§ WHAT YOU HAVE TO DO
According to the text excerpt on a Bi-LSTM network and its attention mechanism, which function is run on the scores to get the normalized ones?

§ TEXT EXCERPT
- - - - -

Basic structure of three-stage Bi-LSTM network.

In this paper, the generated vector of chosen features by CNN and dense is fed to the bi-LSTM in parallel. A regularizer of L2 and an activation tanh are adopted to finish normalize, which can help to reduce the over-fitting. When running the network, the vector with a size of \(n \times o\) are combined by the next layer, where o is the number of the hidden neurons of each bi-LSTM unit.

Attention mechanism

In the attention layer, there are two tasks. One is to merge the output of the upstream layer. This task is simple. The layer needs only to put the output together in channel order, since the original input data to parallel structure contains the channel dependency. As known, the different representations are contributed differently. Thus, the other task is to filter the important representations out for the purpose of recognition. An attention mechanism24 is used to redistribute the weights of representations. As Figure 4 shown, firstly, attention mechanism calculates the last hidden state and attention score vectors based on inputted data from different channels of Bi-LSTM networks. Next, the scores of representations are gotten by dot-product function. Here, we adopt the dot-product attention, which benifits to time complexity. After this, a softmax function runs on these scores for getting the normalized ones. Next, they are aligned and summed up for context vectors by the Eq. (3),

$$\begin{aligned} \begin{aligned} \mu _t=tanh(w_d \times flatten(og_t's) + b_d),\\ \alpha _t=\frac{exp(\mu _t\mu _d)}{\sum _{t}exp(\mu _t\mu _d)}, \end{aligned} \end{aligned}$$
(3)

where \(\mu _t\) means the representation information of hidden layer, \(\mu _d\) is the similarity of feature vectors. \(\alpha _t\) is the normalized weight.

- - - - -

§ INFORMATION SHOWN
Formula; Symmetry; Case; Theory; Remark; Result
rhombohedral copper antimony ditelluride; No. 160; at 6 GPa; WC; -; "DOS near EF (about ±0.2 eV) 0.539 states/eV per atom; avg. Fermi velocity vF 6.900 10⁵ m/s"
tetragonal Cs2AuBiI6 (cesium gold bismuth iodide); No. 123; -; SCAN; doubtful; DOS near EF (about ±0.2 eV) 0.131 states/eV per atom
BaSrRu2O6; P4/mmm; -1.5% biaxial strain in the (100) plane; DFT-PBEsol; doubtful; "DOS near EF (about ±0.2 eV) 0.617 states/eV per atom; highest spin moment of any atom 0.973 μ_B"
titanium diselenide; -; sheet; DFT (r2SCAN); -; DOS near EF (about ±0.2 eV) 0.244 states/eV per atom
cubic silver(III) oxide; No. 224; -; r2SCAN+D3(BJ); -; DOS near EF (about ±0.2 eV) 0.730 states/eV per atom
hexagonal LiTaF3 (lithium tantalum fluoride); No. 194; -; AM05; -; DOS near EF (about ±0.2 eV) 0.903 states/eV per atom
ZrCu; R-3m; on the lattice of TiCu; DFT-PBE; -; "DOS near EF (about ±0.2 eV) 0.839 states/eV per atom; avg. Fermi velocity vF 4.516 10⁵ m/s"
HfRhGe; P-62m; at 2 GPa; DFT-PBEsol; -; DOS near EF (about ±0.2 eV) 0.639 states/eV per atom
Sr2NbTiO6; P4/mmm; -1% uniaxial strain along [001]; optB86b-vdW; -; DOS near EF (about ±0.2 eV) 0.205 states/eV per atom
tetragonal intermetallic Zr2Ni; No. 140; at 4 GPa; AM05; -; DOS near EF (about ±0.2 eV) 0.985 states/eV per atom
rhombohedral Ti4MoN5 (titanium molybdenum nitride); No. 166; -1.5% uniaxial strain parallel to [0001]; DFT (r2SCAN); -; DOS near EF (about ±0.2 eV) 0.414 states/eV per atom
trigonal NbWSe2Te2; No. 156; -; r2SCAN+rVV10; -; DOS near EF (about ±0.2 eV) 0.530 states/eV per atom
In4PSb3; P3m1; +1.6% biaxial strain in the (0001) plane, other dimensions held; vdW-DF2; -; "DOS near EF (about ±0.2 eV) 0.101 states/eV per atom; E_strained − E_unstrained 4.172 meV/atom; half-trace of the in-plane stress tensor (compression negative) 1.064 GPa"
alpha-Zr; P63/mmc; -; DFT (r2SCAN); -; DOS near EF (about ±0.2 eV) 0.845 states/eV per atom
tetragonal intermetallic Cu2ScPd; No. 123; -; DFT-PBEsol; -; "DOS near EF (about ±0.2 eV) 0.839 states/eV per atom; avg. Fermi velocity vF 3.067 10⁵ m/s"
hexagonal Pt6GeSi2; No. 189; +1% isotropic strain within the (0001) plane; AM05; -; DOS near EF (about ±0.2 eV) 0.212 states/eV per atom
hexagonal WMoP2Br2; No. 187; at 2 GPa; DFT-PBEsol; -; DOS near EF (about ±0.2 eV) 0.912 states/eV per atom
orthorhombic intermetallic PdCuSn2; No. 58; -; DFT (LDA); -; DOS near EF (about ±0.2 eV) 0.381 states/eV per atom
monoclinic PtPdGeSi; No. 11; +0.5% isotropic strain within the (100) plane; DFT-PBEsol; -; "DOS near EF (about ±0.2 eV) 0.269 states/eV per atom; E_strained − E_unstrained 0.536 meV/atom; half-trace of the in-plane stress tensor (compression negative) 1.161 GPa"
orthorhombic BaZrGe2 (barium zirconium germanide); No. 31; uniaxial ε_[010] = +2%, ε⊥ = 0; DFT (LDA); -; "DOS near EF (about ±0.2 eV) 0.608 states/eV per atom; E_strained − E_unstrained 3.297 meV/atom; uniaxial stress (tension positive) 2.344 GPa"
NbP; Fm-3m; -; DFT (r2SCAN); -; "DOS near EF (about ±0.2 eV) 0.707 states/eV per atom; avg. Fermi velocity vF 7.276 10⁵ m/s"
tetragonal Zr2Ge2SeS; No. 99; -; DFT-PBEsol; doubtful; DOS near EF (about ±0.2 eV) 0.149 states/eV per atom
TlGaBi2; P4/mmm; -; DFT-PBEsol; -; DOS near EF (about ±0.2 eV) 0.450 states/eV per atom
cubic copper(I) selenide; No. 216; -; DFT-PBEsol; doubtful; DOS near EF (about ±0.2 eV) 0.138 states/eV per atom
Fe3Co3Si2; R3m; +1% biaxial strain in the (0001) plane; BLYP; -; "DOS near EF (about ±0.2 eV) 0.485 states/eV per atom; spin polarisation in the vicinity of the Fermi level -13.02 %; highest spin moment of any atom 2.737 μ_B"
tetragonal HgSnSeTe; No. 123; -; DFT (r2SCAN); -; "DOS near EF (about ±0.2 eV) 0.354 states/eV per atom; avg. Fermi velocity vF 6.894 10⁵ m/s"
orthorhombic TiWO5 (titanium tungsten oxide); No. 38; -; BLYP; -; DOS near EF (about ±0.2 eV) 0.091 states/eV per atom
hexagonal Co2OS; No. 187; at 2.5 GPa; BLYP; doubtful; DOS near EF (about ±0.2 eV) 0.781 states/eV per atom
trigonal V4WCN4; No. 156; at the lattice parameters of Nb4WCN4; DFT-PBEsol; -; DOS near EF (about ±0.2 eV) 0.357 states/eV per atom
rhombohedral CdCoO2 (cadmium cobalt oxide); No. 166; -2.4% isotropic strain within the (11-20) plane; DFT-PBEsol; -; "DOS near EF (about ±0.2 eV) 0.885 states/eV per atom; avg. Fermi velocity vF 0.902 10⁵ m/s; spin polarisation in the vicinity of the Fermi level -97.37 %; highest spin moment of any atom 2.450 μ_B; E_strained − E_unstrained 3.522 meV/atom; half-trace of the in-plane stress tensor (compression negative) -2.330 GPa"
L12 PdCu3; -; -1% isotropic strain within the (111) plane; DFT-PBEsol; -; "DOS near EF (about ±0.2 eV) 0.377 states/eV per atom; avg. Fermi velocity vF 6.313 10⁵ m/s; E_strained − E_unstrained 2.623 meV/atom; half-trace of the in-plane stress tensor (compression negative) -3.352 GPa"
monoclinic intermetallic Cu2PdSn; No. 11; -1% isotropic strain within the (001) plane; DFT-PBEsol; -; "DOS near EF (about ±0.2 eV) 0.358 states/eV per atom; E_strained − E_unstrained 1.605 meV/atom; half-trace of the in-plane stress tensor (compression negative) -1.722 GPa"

- - - - -

§ TASK SOLUTION
A softmax function.